The Solar Power Expert Blog

Investment in Solar Energy Keeps on Giving

by GuestPoster - October 26th, 2011.
Filed under: Guest Posts.

If you have seriously considered outfitting your house with a solar power system, you’ll be glad to know that the payback time frame is getting shorter.  SBI Energy, a global energy research firm, released a report in October of 2011 showing that newly installed solar energy systems pay for themselves in as little as three years.

Of course, there are some variables here, such as where you live and the size of the system installed.  You may remember, as I do, that just a few years ago payback was often calculated at something like 10-20 years for an average residential solar installation.  Less than six months ago, my research was showing the length of time necessary for a home solar power system to pay for itself was closer to 10 years, on average, even with government incentives and other rebates.  Taking that fact into consideration, three to five years is a very long stride in the right direction.

Despite some bumps in the road, the solar industry is actually performing quite well.  The report expects solar installations to increase each year until 2020, when the estimated global GW value will be 400, or 10 times the number recorded for 2010.  A temporary drop in European solar markets will be more than made up for by Asia and North America, despite the predicted expiration of some federal incentives in the United States by the end of 2011.

The return on investment in solar, as compared to other types of renewable energy, will also be aided by the drop in price per watt from the current $3 to $1 by 2020.  Obviously, a smaller initial investment will pay for itself more quickly, possibly offsetting any reduced rebates and incentives for homeowners installing residential solar power systems.
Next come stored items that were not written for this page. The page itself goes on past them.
Computed values

Within PET-OMat-S (machine-learned potential), Ti2NbC2N [No. 107] (remark: without LO-TO splitting) is found to have a top zone-centre optical mode of 643 cm⁻¹.
Within PBEsol, AuSn4 [No. 68] (on the lattice of IrSn4) is found to have a mean nearest-neighbour distance of 2.782 Å and a ⟨dNN⟩ (Au site, 8-fold coordination) of 2.808 Å.
Within PET-MAD-S 1.6 (machine-learned potential), Ga2AlN3 [No. 156] (+3% biaxial strain in the (0001) plane, other dimensions held) is found to have an elastic strain energy of 29.38 meV/atom and a mean in-plane normal stress in the tension-positive convention of 13.34 GPa.
Within PET-OMAD-S (machine-learned potential), W2CTa [No. 166] is found to have a wavenumber of the lowest-lying optical phonon at the Brillouin zone centre (negative if imaginary) of 68.88 cm⁻¹.
ZrSiC2 [No. 156] was studied in LDA, where its electron effective mass equals 0.70 m_0.
CaCuO2 [No. 123] was studied in PBE, where its C13 equals 25.90 GPa, its C33 equals 175.9 GPa, its C44 equals 32.37 GPa, its polycrystalline Poisson's ratio ν (Hill average) equals 0.277, its longitudinal wave velocity of the polycrystalline aggregate equals 6.604 km s⁻¹ and its polycrystalline shear wave velocity equals 3.667 km s⁻¹.
HfTi2SnS8 [No. 12] was studied in PET-OMAD-S (machine-learned potential), where its volume per atom equals 20.7 Å³ per atom.
Within PBE, FeCoPt2 [I-4m2] (on the lattice of FeCoNi2) is found to have an average DOS within approximately ±0.2 eV of the Fermi level of 1.095 states/eV per atom, an average band velocity magnitude at EF of 2.770 10⁵ m/s, a spin polarisation near the Fermi level of 3.95 %, a largest atomic spin magnetic moment of 2.389 Bohr magnetons, a ħω_p (directional average) of 5.793 eV and an ab-plane unscreened plasma frequency of 5.755 eV.
Within HSE06@PBE, ZrSiO4 [R-3m] (at 2 GPa) is found to have a calculated band gap Eg of 5.41 eV. Experimentally, ZrSiO4 (amorphous) at ambient pressure has a band gap of 6.0 eV.
Within r2SCAN, Pb3ZrHf2O9 [Pmm2] (on the lattice of Pb3ZrTi2O9) is found to have a mean nearest-neighbour distance of 2.090 Å and a ⟨dNN⟩ (Hf site, 5-fold coordination) of 2.006 Å.
HfTi6N7 [No. 139] (+1% biaxial strain in the (001) plane) was studied in PBEsol, where its volume per atom equals 9.8 Å³ per atom.
Within PBE, elemental silicon-XII (+2% biaxial strain in the (0001) plane) is found to have an ε⊥ (normal to the (0001) plane) of -1.042 %.
BiSbSeTe2 [No. 12] (C2/m order with 56% unlike pairs) was studied in PBE+D3, where its volume per atom equals 32.4 Å³ per atom.
Within MACE-MPA-0 (machine-learned potential), LiAg3Rh2O6 [C2/m] is found to have a wavenumber of the lowest-lying optical phonon at the Brillouin zone centre (negative if imaginary) of 80.83 cm⁻¹.
Within MACE-MPA-0 (machine-learned potential), Cd2LaTaN4 [I-4m2] is found to have a volume per atom of 14.3 Å³ per atom.
cubic zirconium(III) nitride (+2.4% biaxial strain in the (001) plane, other dimensions held) was studied in PBEsol (remark: without LO-TO splitting), where its top zone-centre optical mode equals 493 cm⁻¹.
Within revPBE, Fe2CoIn [P4/mmm] is found to have a magnetic moment per atom of 1.58 μB/atom.
An atomically thin sheet of ordered Sn0.5Ge0.5SSe was studied in HSE06@PBE, where its VBM depth below vacuum equals 6.33 eV.
An atomically thin sheet of tellurium(I) iodide (-0.75% biaxial strain in its plane) was studied in PBE+D3, where its calculated minimum vertical band gap equals 0.727 eV.
ordered Hf0.4Ti0.6N [No. 139] was studied in r2SCAN, where its average DOS within approximately ±0.2 eV of the Fermi level equals 0.363 states/eV per atom.
Within PBE, CuAu-type In0.5Ga0.5P (-1% biaxial strain in the (001) plane) is found to have a calculated minimum vertical band gap of 0.796 eV. When unstrained In0.5Ga0.5P (alloy, F-43m) is measured, the band gap is 1.9 eV (295 K).
rutile tin(IV) oxide [No. 136] (+1.6% biaxial strain in the (001) plane) was studied in rigid-ion Morse (force field), where its volume per atom equals 12.2 Å³ per atom. Measurements on unstrained SnO2 (P42/mnm) find a volume of 11.91 Å³/atom (diffraction).
ordered WS1.25Se0.75 [No. 156] (-1% biaxial strain in the (0001) plane) was studied in MACE-MPA-0+D3(BJ) (machine-learned potential), where its elastic strain energy equals 2.924 meV/atom and its mean in-plane normal stress in the tension-positive convention equals -2.635 GPa.
Within PBE, zinc-blende ZnS [F-43m] (-2.4% biaxial strain in the (001) plane) (remark: without LO-TO splitting) is found to have a top zone-centre optical mode of 278 cm⁻¹. In experiments on unstrained ZnS (F-43m), the highest zone-centre phonon is 277.5 cm⁻¹ (16 K, Raman scattering).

In addition, lower energy costs and the widespread requirement that utilities pay for excess energy produced by household systems will immediately help defray costs incurred by the photovoltaic system, and feed in tariffs will substantially increase the price per watt homeowners receive from their utility.  Since many parts of the U.S. have seen house values increase when solar power is added to the home improvement profile, resulting in a “solar premium” when the house is sold, it seems possible that solar energy systems may wind up paying for themselves not once, but several times over.